King Lear - September 08 - July 30, 2017

Honest Pint Theatre Company

 Director's Note and Company Information 

The Promised End
 
If you were to ask any random person in history about the story of King Lear (sometimes spelled Leir), chances are they'd be describing a sort of comedy, a genre-bending romance in which bad things happen to good people, yes, but in which the natural progression of old age and bad decisions is quiet retirement and the hope of a new generation.
 
The King Lear/Leir story, for Shakespeare's audiences, was pre-Arthur, pre-Merlin, a kind of origin story about what Britain was like before the Romans and the French invaded, and very much a story in which good triumphed over evil. It was quintessentially British in nature -- a unifying story equivalent to those of Lancelot, Chaucer's Tales, and Robin Hood. So when Shakespeare's company showed his King Lear on December 26th, 1606, it was a shock to the system, an adaptation of the material so appalling that we might consider a blood bath serving as the end of a Disney cartoon as a kind of modern-day equivalent.
 
But Shakespeare's play didn't entirely come out of nowhere. December 1606 was just a year after the near-miss of the Gunpowder Plot of 1605, and certainly Shakespeare was drafting the play in the aftermath of that thwarted terrorist attack that read in the news of the day like something of an apocalypse. James, the new King of England and continuing King of Scotland, framed the November 5 attacks as a triumph of good over evil, a product of his holy discernment about demons and witches and conspirators at work in his kingdom.
 
James's response to the planned attack was to double down on his goal of unifying the countries of England, Wales, and Scotland. There was incredible resistance, partly along nationalist and religious lines, and by Christmas 1606, Parliament was intractably bound up over the situation. James, nothing if not a bit of an iconoclast, trapped between a political stalemate on one side and his unification rhetoric on the other, sat down to watch his theatre company put on a play. And in walks Shakespeare with this one.
 
Shakespeare's Lear partly a cautionary tale about the perils of a divided kingdom would scratch James's itch. James and his court could certainly latch onto the propagandistic and nationalistic nature of the play as a ratification of their politics. Shakespeare's treatment of the Poor Tom character, possessed by demons of his own making, would certainly have made James lean forward in his throne. But there's also little doubt that Shakespeare's play holds a kind of mirror up to the politics of that moment, requiring the viewers to confront an apocalypse, complete with its own fools and madmen, in which the anointed king, one mythic enough to summon nature itself, cannot escape his consequences. The problem, you see, is that Lear's madness has no method in't. Beginning to sound familiar?
 
Fast forward.
 
In the post 9/11 era, the specter of terrorism, the danger of unwelcome foreign influence, the nationalization of religion, nationalism itself, and the rise of charismatic leaders who seek both to unify and divide --  all serve as a stand-in for the kind of context for which the play was written.

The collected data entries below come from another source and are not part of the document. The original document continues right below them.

First-principles data

Crystal; Space group; Theory; Remark; Energy relative to the composition-weighted average of Sc₄SbTeSe₂ and Sc₄SbTeS₂ in their P2/m forms [meV per atom]
Sc₄SbTeSeS; P2/m, No. 10; LAK; doubtful: it includes the strain energy of another functional's geometry; -8.205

Computed values

crystal & symmetry & case & theory & result \\
\hline
triclinic Zr$_{4}$HfSc$_{7}$Ca$_{4}$AsS$_{23}$ & P1 & - & r2SCAN+rVV10 & energy above competing phases 20 meV/atom \\
trigonal Al$_{2}$ScSiSe$_{4}$ & P$\bar{3}$m1 & start: r²SCAN & GW (G0W0 from r2SCAN) & computed band gap 2.18 eV \\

DFT results

| crystal | space group | system | method | remark | result | measured |
|---|---|---|---|---|---|---|
| rutile GeO2 | P42/mnm | neutral O interstitial, 24-atom cell | HSE06@PBE | - | theoretical largest eigenvalue gap in the neighborhood of the Fermi level 3.039 eV; theoretical HOMO-LUMO energy gap ΔEHL 3.039 eV | undoped GeO2 (rutile, P42/mnm): optical gap = 5.35 eV (direct-allowed transition) |
| MgInAlO4 | Imma | - | r2SCAN | - | theoretical largest eigenvalue gap in the neighborhood of the Fermi level 3.382 eV; theoretical HOMO-LUMO energy gap ΔEHL 3.382 eV | - |
| Li₆SbAsO₈ | P2, no. 3 | neutral missing O atom (v_O) (next to 1 As), 32-atom cell | LAK | - | theoretical largest eigenvalue gap in the neighborhood of the Fermi level 3.462 eV; theoretical HOMO-LUMO energy gap ΔEHL 3.462 eV | - |
| Mg₃ZnO₄ | R3̄m, no. 166 | - | PBE | - | theoretical largest eigenvalue gap in the neighborhood of the Fermi level 2.370 eV; theoretical HOMO-LUMO energy gap ΔEHL 2.370 eV | - |
| MgZnO2 | P-4m2 | In substituting for Mg, 1 in 8 | WC | - | theoretical largest eigenvalue gap in the neighborhood of the Fermi level 1.484 eV; theoretical HOMO-LUMO energy gap ΔEHL 0.000 eV | Mg0.5Zn0.5O (alloy): band gap = 4.5 eV (film, metastable solid solution) |
| WMo₃Se₆Te₂ | P3m1, no. 156 | neutral Te-on-Se antisite defect (Te_Se) (site 3 of 6), 36-atom cell | PBE0@PBE | - | theoretical largest eigenvalue gap in the neighborhood of the Fermi level 1.746 eV; theoretical HOMO-LUMO energy gap ΔEHL 1.746 eV | - |
| In₂GaAlP₄ | P3m1, no. 156 | - | PBE | - | theoretical largest eigenvalue gap in the neighborhood of the Fermi level 0.927 eV; theoretical HOMO-LUMO energy gap ΔEHL 0.927 eV | Al0.25Ga0.25In0.5P (alloy, F-43m): band gap = 2.25 eV (disordered alloy, at direct-indirect crossover composition) |
| Na₄Br₃Cl | Pm3̄m, no. 221 | - | PBEsol | - | theoretical largest eigenvalue gap in the neighborhood of the Fermi level 4.071 eV; theoretical HOMO-LUMO energy gap ΔEHL 4.071 eV | - |
| W₂SSe₃ | P3m1, no. 156 | - | r²SCAN+rVV10 | - | theoretical largest eigenvalue gap in the neighborhood of the Fermi level 0.913 eV; theoretical HOMO-LUMO energy gap ΔEHL 0.913 eV | - |
| Li₄H₃ZnN₃ | Imm2, no. 44 | substitutional C impurity at the N site (C_N) (site 1 of 2), 8.33% C | PBE+D3(BJ) | - | theoretical largest eigenvalue gap in the neighborhood of the Fermi level 1.616 eV; theoretical HOMO-LUMO energy gap ΔEHL 0.022 eV | - |
| calcite (CaCO₃) | - | - | HSE06@PBE | - | theoretical largest eigenvalue gap in the neighborhood of the Fermi level 7.223 eV; theoretical HOMO-LUMO energy gap ΔEHL 7.223 eV | - |
| cristobalite-type BPO4 | I-4 | Cd substituting for B, 1 in 5 | vdW-DF-cx | - | theoretical largest eigenvalue gap in the neighborhood of the Fermi level 5.301 eV; theoretical HOMO-LUMO energy gap ΔEHL 0.000 eV | - |
| Ba3Hf2SnO9 | P4/mmm | - | SCAN | - | theoretical largest eigenvalue gap in the neighborhood of the Fermi level 3.326 eV; theoretical HOMO-LUMO energy gap ΔEHL 3.326 eV | - |
| GaIn₆P₇ | R3m, no. 160 | neutral missing P atom (v_P) (site 1 of 7), 42-atom cell | r²SCANh | - | theoretical largest eigenvalue gap in the neighborhood of the Fermi level 0.340 eV; theoretical HOMO-LUMO energy gap ΔEHL 0.000 eV; largest atomic spin magnetic moment 0.070 μB | - |
| Sn2GeSiO8 | P2 | Al substituting for Ge, 1 in 4 | HSE06 | - | theoretical largest eigenvalue gap in the neighborhood of the Fermi level 3.497 eV; theoretical HOMO-LUMO energy gap ΔEHL 0.280 eV; total spin magnetic moment of the cell 1 μB; largest atomic spin magnetic moment 0.218 μB | - |
| SiC₇ | P4̄2m, no. 111 | neutral missing Si atom (v_Si), under +0.8% of biaxial strain in the (001) plane, 32-atom cell | HSE06 | doubtful | theoretical largest eigenvalue gap in the neighborhood of the Fermi level 0.790 eV | - |
| La3AgSiS7 | P63 | P substituting for S (site 1 of 3), 7.14% P | HSEsol | - | theoretical largest eigenvalue gap in the neighborhood of the Fermi level 1.889 eV; theoretical HOMO-LUMO energy gap ΔEHL 0.000 eV; total spin magnetic moment of the cell 1 μB; largest atomic spin magnetic moment 0.318 μB | - |
| HgZn₃S₃Se | P3m1, no. 156 | - | HSE06@PBE | - | theoretical largest eigenvalue gap in the neighborhood of the Fermi level 1.898 eV; theoretical HOMO-LUMO energy gap ΔEHL 1.898 eV | - |
| Al₂AsSb | R3m, no. 160 | - | PBE0 | - | theoretical largest eigenvalue gap in the neighborhood of the Fermi level 1.938 eV; theoretical HOMO-LUMO energy gap ΔEHL 1.938 eV | - |
| CdSe | Cmc2₁, no. 36 | under -0.8% of biaxial strain in the (11-20) plane | PBE | - | theoretical largest eigenvalue gap in the neighborhood of the Fermi level 0.636 eV; theoretical HOMO-LUMO energy gap ΔEHL 0.636 eV | unstrained CdSe (phase not stated): band gap = 1.74 eV (bulk material) |
| 2H-SnS₂ | P3̄m1, no. 164 | - | HSE06 | - | theoretical largest eigenvalue gap in the neighborhood of the Fermi level 2.342 eV; theoretical HOMO-LUMO energy gap ΔEHL 2.342 eV | band gap = 2.21 eV (CdI2 type, single crystal, 300 K, indirect, allowed transitions, optical absorption) |
| Zn₂SSe | R3m, no. 160 | neutral Se-on-S antisite defect (Se_S), 28-atom cell | HSE06@PBE | - | theoretical largest eigenvalue gap in the neighborhood of the Fermi level 2.382 eV; theoretical HOMO-LUMO energy gap ΔEHL 2.382 eV | - |
| ScAlN2 | Pna21 | neutral N vacancy (site 2 of 2), 32-atom cell | r2SCAN | - | theoretical largest eigenvalue gap in the neighborhood of the Fermi level 1.331 eV; theoretical HOMO-LUMO energy gap ΔEHL 0.592 eV | - |
| SnSi₅C₆ | P31m, no. 157 | neutral C-on-Si antisite defect (C_Si) (site 2 of 2), 36-atom cell | B3LYP | - | theoretical largest eigenvalue gap in the neighborhood of the Fermi level 3.828 eV; theoretical HOMO-LUMO energy gap ΔEHL 3.828 eV | - |
| Mg₃ZnS₄ | Pm3̄m, no. 221 | neutral interstitial Zn (Znᵢ), 32-atom cell | HSE03 | - | theoretical largest eigenvalue gap in the neighborhood of the Fermi level 0.441 eV; theoretical HOMO-LUMO energy gap ΔEHL 0.441 eV | - |
| MoO₃ | - | substitutional Ta impurity at the Mo site (Ta_Mo) in a sheet, 25% Ta | HSE06@PBE | doubtful | theoretical largest eigenvalue gap in the neighborhood of the Fermi level 1.895 eV | - |
| TiO₂ | C2, no. 5 | substitutional Cl impurity at the O site (Cl_O) (site 3 of 5), 1 in 16 | HSE06 | - | theoretical largest eigenvalue gap in the neighborhood of the Fermi level 3.758 eV; theoretical HOMO-LUMO energy gap ΔEHL 1.063 eV; total spin magnetic moment of the cell 1 μB; largest atomic spin magnetic moment 0.491 μB | undoped TiO2 (phase not stated): band gap = 3.0 eV (298 K) |
| MnGeO₃ ilmenite | - | substitutional Bi impurity at the Ge site (Bi_Ge), 1 in 8 | PBEsol+U | - | theoretical largest eigenvalue gap in the neighborhood of the Fermi level 1.592 eV; theoretical HOMO-LUMO energy gap ΔEHL 0.030 eV | - |
| WO₃ | P4̄2₁m, no. 113 | - | PW91 | - | theoretical largest eigenvalue gap in the neighborhood of the Fermi level 0.978 eV; theoretical HOMO-LUMO energy gap ΔEHL 0.978 eV | WO3 (phase not stated): band gap = 2.8 eV (orthorhombic) |
| β-SiC | - | substitutional Bi impurity at the Si site (Bi_Si), 1 in 16 | HSE06 | - | theoretical largest eigenvalue gap in the neighborhood of the Fermi level 2.198 eV; theoretical HOMO-LUMO energy gap ΔEHL 0.000 eV | undoped SiC (3C, zincblende, F-43m): band gap = 2.4 eV (298 K) |
| Mg3HgO4 | Cmmm | neutral O vacancy (next to 2 Hg and 4 Mg), 32-atom cell | HSEsol | - | theoretical largest eigenvalue gap in the neighborhood of the Fermi level 2.465 eV; theoretical HOMO-LUMO energy gap ΔEHL 2.465 eV | - |
| Ga3AlO6 | Cm | Si substituting for Ga (site 3 of 3), 1 in 9 | PBE+D3(BJ) | - | theoretical largest eigenvalue gap in the neighborhood of the Fermi level 2.563 eV; theoretical HOMO-LUMO energy gap ΔEHL 0.000 eV | Al0.5Ga1.5O3 (alloy, monoclinic beta, C2/m): band gap = 5.15 eV (film, XPS energy loss onset) |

First-principles data

[DFT-r2SCAN] AgCa₂ (I4/mcm), (101) facet, 12.2 Å thick film: mean nearest-neighbor separation = 3.102 Å, film thickness t from the outermost nuclear positions = 10.59 Å, minimum atomic pair distance r_min = 3.017 Å
[DFT-HSE06] Al₃Ga₂AsSb₄ (P1), P substituting for Sb (P_Sb) (site 2 of 4), 1-in-12 replacement: computed width of the largest electronic gap close to E_F = 1.142 eV, computed HOMO-LUMO gap = 1.142 eV
[WC] SnZn₂Zr₅ (Fmmm), neutral Sn-site vacancy (V_Sn), pure-element reservoirs, 32-atom supercell (remark: doubtful: it includes the strain energy of another functional's geometry): formation energy = 4.0 eV
[r2SCAN-L] Cs2RbAsF6 (Fm-3m), (110) surface, 13.3 Å film: ionisation energy = 5.1 eV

Simulation summary

AgAlSe2 (P42/m)
functional: r2SCAN+rVV10 and r2SCAN
wavenumber of the most intense Raman band: 204 cm^-1
strongest Raman peak area as % of total spectral area: 50
Raman scattering efficiency S of the strongest mode: 980 ×10⁻⁹ per cm per sr
Raman efficiency summed over all modes: 1900 ×10⁻⁹ per cm per sr
average electronic dielectric constant: 4.68

MgZn3S4 (Pm)
functional: r2SCAN
wavenumber of the most intense Raman band: 100 cm^-1
strongest Raman peak area as % of total spectral area: 11
Raman scattering efficiency S of the strongest mode: 7.1 ×10⁻⁹ per cm per sr
Raman efficiency summed over all modes: 63 ×10⁻⁹ per cm per sr
average electronic dielectric constant: 4.94

triclinic LiAlSi2O6·H2O (No. 1)
functional: r2SCAN
wavenumber of the most intense Raman band: 3449 cm^-1
strongest Raman peak area as % of total spectral area: 21
Raman scattering efficiency S of the strongest mode: 18 ×10⁻⁹ per cm per sr
Raman efficiency summed over all modes: 86 ×10⁻⁹ per cm per sr
average electronic dielectric constant: 2.31

Cs2KAl3F12 (R-3m)
functional: r2SCAN
wavenumber of the most intense Raman band: 529 cm^-1
strongest Raman peak area as % of total spectral area: 59
Raman scattering efficiency S of the strongest mode: 8.3 ×10⁻⁹ per cm per sr
Raman efficiency summed over all modes: 14 ×10⁻⁹ per cm per sr
average electronic dielectric constant: 2.04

And so we're here today to confront the eschatology of our current moment as well.
 
I can't think of a better way to explore a play about unifying-where-there-is-no-unity than doing it with two theatre companies, one from the liberal technological mecca that is the Research Triangle and one that lives in the shadow of Fort Bragg. The result is a sort of black-and-tan cocktail, an honest pint of something that tastes very much like two things. A pint of the best bitter and a dash of sweet tea, perhaps, or an apocalypse with a little sugar. Enough to remind us we're still alive after all this, that ours and the nation's heart still beats, defibrillating us in the way all good beverages do.